* [PASSAGE SHOWN]:
════════════════
2 Power of an F-test
3 Calculating sample size
1. 3.1 An example of sample size calculation
2. 3.2 An alternative approach to sample size calculation
Contributors

1 Review of concepts related to hypothesis tests

1.1 Type I and Type II errors

In hypothesis testing, there are two types of errors

Type I error: reject null hypothesis when it is true
Type I error rate

P(reject $H_0$ | $H_0$ true)

When testing $H_0$ at a pre-specified level of significance $\alpha$, the Type I error rate is controlled to be no larger than $\alpha$.
Type II error: accept the null hypothesis when it is wrong.
Type II error rate

P(accept $H_0$ | $H_0$ wrong).

Power : probability of rejecting $H_0$ when it is wrong

Power = P(reject $H_0$ | $H_0$ wrong)

= 1 - Type II error rate.

1.2 What determines the power?

The power of a testing procedure depends on

Significance level $\alpha$ - the maximum allowable Type I error - the larger $\alpha$ is , the higher is the power.
════════════════
* [YOUR TASK]: According to the passage on hypothesis tests, what is a Type II error?
════════════════
monoclinic Na2BaCl5 in #15 by ML-HSE06 → estimated bandgap energy 2.82 eV
amorphous Ti66Bi34 oxide by ML-r²SCAN+rVV10 (remark: a learned potential made the glass) → E 90 GPa
amorphous hafnium lutetium oxide (Hf0.85Lu0.15O1.925) by ML-r²SCAN+rVV10 (remark: a learned potential made the glass) → E_form -3.74 eV per atom
rhombohedral NaCSO3F3 in #148 by ML-r²SCAN+rVV10 → estimated bandgap energy 7.19 eV
LaRu2 on diamond(001) by ML-r²SCAN with HSE06 band edges (remark: this method failed a lab check) → electron injection barrier 4.08 eV
tetragonal LiCd3In12Au4 in #115 by ML-r2SCAN → estimated bandgap energy 0.00 eV
LaGdN2 in R-3m, (0001) surface by ML-r2SCAN → surface energy 1.52 J/m2
tetragonal DyOs2Si2 in #139 by ML-r2SCAN → ΔHf -0.79 eV per atom
1L-WSi2N4 on a Zr(10-10) electrode by ML-r²SCAN+rVV10 → unrelaxed work of adhesion 0.65 J/m2
monoclinic CaCoP2O7 in #14 by ML-HSE06 → estimated bandgap energy 5.00 eV
hexagonal Hf2NS in #194 by ML-r2SCAN → modulus of elasticity in shear 112 GPa
monoclinic La2Tl5Bi3Br20 in #15 by ML-HSE06 → estimated bandgap energy 3.62 eV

# Output of a DFT surrogate for real and hypothetical materials (not calculations)

- AuOsTi [Pnma, No. 62]: ML-r²SCAN plasma frequency 3.37 eV
- Sc5Ta3Ge3C3 [P63/mcm]: ML-r²SCAN plasma frequency 2.48 eV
════════════════
* [TASK OUTPUT]: Accepting the null hypothesis when it is wrong.